Please don't feel like you shouldn't post on this board. We love you, "warts" and all. If you posts are bumming someone out then they will just skip over them. The rest of us care, from the great to t he mundane to the painful. You have given so much to the board over the years and we are absolutely happy to do the same for you. Don't abandon a place support because you feel like a burden. You are absolutely not.
Your son requested this, and you took the high road. I'm proud of you.
You.are.not. bringing this board down! You're going through a complete and total life-changer. It's only been a few months. You need moral support and we're here for you.
"Why would you ruin perfectly good peanuts by adding candy corn? That's like saying hey, I have these awesome nachos, guess I better add some dryer lint." - Nonny
"He is your friend, your partner, your defender, your dog. You are his life, his love, his leader. He will be yours, faithful and true, to the last beat of his heart. You owe it to him to be worthy of such devotion." - Unknown
I'm glad it went as well as could be expected, and understand why it made him sad. Those reminders of how life has changed are so, so hard.
You're really doing a great job in all of this karmasabiotch. I hope you are happy with your decision to let him go tonight. Just know if your answer is different the next time, that's OK, too.

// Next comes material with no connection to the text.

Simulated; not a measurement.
{"formula": "HfZrTiNi3PdAs4", "space_group": "Pm", "property": "relaxed structure and formation energy", "method": {"name": "r²SCAN", "program": "dft", "known_error": "On compounds other than oxides and halides in our tests, it missed measured formation enthalpies by 0.06 eV per atom and volumes by 1.6% on average. Its competing phases and elements may have used any of our builds. Put on one zero, their energies agreed within 0.13 meV per atom in nine of ten, but about one magnetic run in fifty ended in another state."}, "notes": ["A learned potential took the relaxation's first steps, and DFT finished it. No distortion of lower symmetry was looked for, except any that an order of spins or orbitals brings, so the crystal may be unstable against one.", "The values with spin–orbit coupling rest on a further run, with no atom moved. All the others leave it out.", "The hull is built from a list of measured and predicted phases of these elements, in the same method. Most of those were relaxed by a learned potential and then loosely by DFT, which in a few left the potential's cell as it was.", "In our tests the cohesive energies of 22 transition metals missed by 0.4 eV per atom on average, and a compound carries its elements' errors in proportion.", "A label such as Ni1 counts that element's sites, in the structure's order.", "The formation energy is relative to hcp Hf, ω-Zr (lower in r²SCAN than its usual form), ω-Ti (lower in r²SCAN than its usual form), ferromagnetic fcc Ni, fcc Pd (ferromagnetic in r²SCAN, unlike the real metal; the moments lower that metal by about 10 meV per Pd atom) and black As (not its usual form).", "Our list of phases has no other structure of this formula, so none was compared."], "caution": "Some of these results are doubtful; see the notes after them.", "values": {"formation_energy_eV_per_atom": -0.797, "energy_above_hull_meV_per_atom": 37, "cohesive_energy_eV_per_atom": 5.0, "band_gap_eV": 0.0, "states_at_fermi_level_per_eV_per_atom": 0.14, "unenhanced_sommerfeld_coefficient_mJ_per_K2_per_mol_of_atoms": 0.33, "density_g_per_cm3": 8.54, "volume_Å3_per_atom": 15.9, "magnetic_order": "none", "formation_energy_with_spin_orbit_eV_per_atom": -0.797, "band_gap_with_spin_orbit_eV": 0.0, "states_at_fermi_level_with_spin_orbit_per_eV_per_atom": 0.14, "dimensions_of_bonding": 3, "is_polar": true, "nearest_neighbours_Å": {"Ni–As": 2.33, "Pd–As": 2.49, "Ti–As": 2.54, "Zr–As": 2.72, "Hf–As": 2.76}, "neighbours": {"Hf": "5 As (1 at 2.76, 2 at 2.78 and 2 at 2.84 Å), 4 Ni (1 at 2.79, 2 at 2.87 and 1 at 3.08 Å), 2 Pd at 2.87 Å, 2 Ti at 3.25 and 3.39 Å and 2 Zr at 3.34 Å", "Zr": "5 As (2 at 2.72, 1 at 2.74 and 2 at 2.82 Å), 1 Pd at 2.80 Å, 5 Ni (2 at 2.84, 2 at 3.00 and 1 at 3.01 Å) and 2 Hf at 3.34 Å [1 more As at 3.60 Å]", "Ti": "5 As (1 at 2.54, 2 at 2.56 and 2 at 2.71 Å), 4 Ni (1 at 2.84, 2 at 2.88 and 1 at 3.07 Å), 2 Pd at 2.96 Å and 2 Hf at 3.25 and 3.39 Å [1 more As at 3.65 Å]", "Ni1": "4 As (2 at 2.33, 1 at 2.35 and 1 at 2.37 Å), 2 Ni at 2.78 Å, 1 Ti at 2.84 Å, 2 Zr at 3.00 Å and 1 Hf at 3.08 Å", "Ni2": "4 As (2 at 2.40, 1 at 2.43 and 1 at 2.73 Å), 2 Pd at 2.69 Å, 1 Hf at 2.79 Å, 2 Zr at 2.84 Å and 1 Ti at 3.07 Å [NiAs₄ tetrahedron, uneven bonds, angles 100 to 117°]", "Ni3": "4 As (2 at 2.41, 1 at 2.42 and 1 at 2.48 Å), 2 Ni at 2.78 Å, 2 Hf at 2.87 Å, 2 Ti at 2.88 Å and 1 Zr at 3.01 Å", "Pd": "4 As (1 at 2.49, 2 at 2.55 and 1 at 2.60 Å), 2 Ni at 2.69 Å, 1 Zr at 2.80 Å, 2 Hf at 2.87 Å and 2 Ti at 2.96 Å [PdAs₄ tetrahedron, angles 95 to 116°]", "As1": "2 Ni at 2.35 and 2.73 Å, 1 Ti at 2.54 Å, 2 Pd at 2.55 Å and 2 Zr at 2.82 Å", "As2": "4 Ni (1 at 2.37, 2 at 2.41 and 1 at 2.43 Å), 2 Zr at 2.72 Å and 1 Hf at 2.76 Å", "As3": "3 Ni (2 at 2.33 and 1 at 2.42 Å), 1 Pd at 2.49 Å, 2 Ti at 2.71 Å, 1 Zr at 2.74 Å and 2 Hf at 2.78 Å", "As4": "3 Ni (2 at 2.40 and 1 at 2.48 Å), 2 Ti at 2.56 Å, 1 Pd at 2.60 Å and 2 Hf at 2.84 Å"}, "shortest_distances_of_other_pairs_Å": {"Hf–Hf": 3.77, "Zr–Zr": 3.77, "Ti–Ti": 3.77, "Pd–Pd": 3.77}, "lowest_mixture_of_other_formulas": [{"formula": "Ti3Ni4As4", "space_group": "Pm", "share_of_atoms": 0.333, "formation_energy_eV_per_atom": -0.76, "structure_is_from": "OQMD"}, {"formula": "Zr2Ni3As3", "space_group": "Pnma", "share_of_atoms": 0.327, "formation_energy_eV_per_atom": -0.861, "structure_is_from": "OQMD"}, {"formula": "Hf3Pd4As4", "space_group": "Pm", "share_of_atoms": 0.191, "formation_energy_eV_per_atom": -0.847, "structure_is_from": "OQMD"}, {"formula": "Hf3Ni3As4", "space_group": "I-43d", "share_of_atoms": 0.096, "formation_energy_eV_per_atom": -0.851, "structure_is_from": "Alexandria"}, {"formula": "HfPd3", "space_group": "P6_3/mmc", "share_of_atoms": 0.029, "formation_energy_eV_per_atom": -0.881, "structure_is_from": "the Materials Project"}, {"formula": "HfZr3As4", "space_group": "P3m1", "share_of_atoms": 0.024, "formation_energy_eV_per_atom": -1.288, "structure_is_from": "OQMD"}], "energy_above_that_mixture_meV_per_atom": 37}, "structure": {"cell": {"a": 6.347, "b": 3.772, "c": 7.304, "beta": 90.68}, "sites": [["Hf", "1a", 0, 0, 0], ["Zr", "1b", 0.0675, 0.5, 0.3739], ["Ti", "1a", 0.5098, 0, 0.8649], ["Ni", "1a", 0.4009, 0, 0.2408], ["Ni", "1a", 0.905, 0, 0.6259], ["Ni", "1b", 0.6904, 0.5, 0.1206], ["Pd", "1b", 0.1746, 0.5, 0.7474], ["As", "1a", 0.3257, 0, 0.5543], ["As", "1a", 0.7647, 0, 0.3154], ["As", "1b", 0.313, 0.5, 0.068], ["As", "1b", 0.7677, 0.5, 0.7886]], "relaxed_in": "r²SCAN", "before_relaxation": {"source": "a calculated one from the Open Quantum Materials Database", "space_group": "Pm", "cell": {"a": 6.374, "b": 3.792, "c": 7.371, "beta": 90.6}, "sites": [["Hf", "1a", 0, 0, 0], ["Zr", "1b", 0.0678, 0.5, 0.3731], ["Ti", "1a", 0.5089, 0, 0.8662], ["Ni", "1a", 0.3984, 0, 0.2409], ["Ni", "1a", 0.9046, 0, 0.6253], ["Ni", "1b", 0.6898, 0.5, 0.1221], ["Pd", "1b", 0.1765, 0.5, 0.7473], ["As", "1a", 0.3303, 0, 0.5546], ["As", "1a", 0.7639, 0, 0.3161], ["As", "1b", 0.3116, 0.5, 0.0669], ["As", "1b", 0.767, 0.5, 0.7896]]}}, "notes_on_the_results": {"notes": ["The states at the Fermi level are averaged over about 0.1 eV. Its bands overlap so little that this average may be what gives it most of them, so they and the Sommerfeld coefficient are only rough.", "Through its 5 As, Hf shares edges with 2 Hf, 2 Zr, 2 Ti, 4 Ni and 2 Pd, and corners with 4 Ti and 8 Ni. Through its 5 As, Zr shares edges with 2 Hf, 2 Zr, 5 Ni and 1 Pd, and corners with 4 Ti, 5 Ni and 3 Pd. Through its 5 As, Ti shares edges with 2 Hf, 2 Ti, 4 Ni and 2 Pd, and corners with 4 Hf, 4 Zr, 6 Ni and 2 Pd. Through its 4 As, Ni1 shares edges with 1 Hf, 2 Zr, 1 Ti and 2 Ni, and corners with 3 Hf, 2 Zr, 3 Ti, 4 Ni (Ni–As–Ni 108 to 124°) and 4 Pd. Through its 4 As, Ni2 shares edges with 1 Hf, 2 Zr, 1 Ti and 2 Pd, and corners with 3 Hf, 3 Ti and 8 Ni (Ni–As–Ni 104 to 128°). Through its 4 As, Ni3 shares edges with 2 Hf, 1 Zr, 2 Ti and 2 Ni, and corners with 2 Hf, 3 Zr, 6 Ni (Ni–As–Ni 103 to 128°) and 2 Pd. Through its 4 As, Pd shares edges with 2 Hf, 1 Zr, 2 Ti and 2 Ni, and corners with 3 Zr, 2 Ti, 6 Ni and 2 Pd (Pd–As–Pd 95°).", "No lower state came from starting with parallel or opposed spins.", "It has no gap, as the valence and conduction bands overlap, by at least 0.19 eV.", "With spin–orbit coupling it has no gap, as the valence and conduction bands overlap by at least 0.18 eV. Without it there is none, as they overlap by at least 0.19 eV. The two overlaps come from different k-points, so a change in them needn't all be the coupling's.", "Its bands, in r²SCAN, touch or overlap only slightly, and that functional can close a real gap."]}, "run_times": {"relaxation_and_ground_state": ["The learned potential PET-OMat, first guess at the structure, which DFT may not use (11 atoms): 5 s on 4 vCPUs (AMD EPYC).", "r²SCAN single point, 4 runs (11 atoms): from 24 s (180 k-points, light settings) to 27 s (192 k-points, light settings) on 4 vCPUs (Intel Xeon), summing to 1.7 min.", "r²SCAN single point, 8 runs: from 11 s (11 atoms, 500 k-points) to 57 s (22 atoms, 90 k-points, spin-polarised, light settings) on 16 vCPUs, summing to 4.3 min.", "r²SCAN relaxation (11 atoms, 216 k-points, 6 steps): 23 s on 16 vCPUs (Intel Xeon).", "r²SCAN single point with band energies, 3 runs (11 atoms, 252 k-points): from 19 s (bands at 64 k-points) to 1.8 min (bands at 1,148 k-points) on 16 vCPUs (Intel Xeon), summing to 2.8 min.", "r²SCAN single point with band energies (11 atoms, 252 k-points, bands at 20 k-points): 52 s on 4 vCPUs (Intel Xeon).", "r²SCAN single point with density of states (11 atoms, 96 k-points, 768-point k-mesh for the density of states): 22 s on 16 vCPUs (Intel Xeon).", "r²SCAN+SOC single point with density of states (11 atoms, 96 k-points, 768-point k-mesh for the density of states): 39 s on 16 vCPUs (AMD EPYC).", "r²SCAN+SOC single point with band energies (11 atoms, 96 k-points, bands at 14 k-points): 45 s on 16 vCPUs (Intel Xeon).", "Together these used 2.6 vCPU-hours."]}}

I will post updates with everything else tomorrow. I haven't been on much because I feel like I bring the board down with my posts, even though everyone is always so nice.
I hate that you feel that way. You definitely do not bring the board down. I think the majority of us would like to help you in some way but we live too far away to do anything of substance, but what we can do is "listen" to you on here.
I'm glad he's home and that it went as well as could be expected.
As for you bringing the board down? Not in the least.
Reading about your small triumphs when it feels like the odds are stacked against you, your moments of grace in the face of tragedy and its painful aftermath, your joy in your son, that is something to inspire us all, not drag us down, so please keep posting!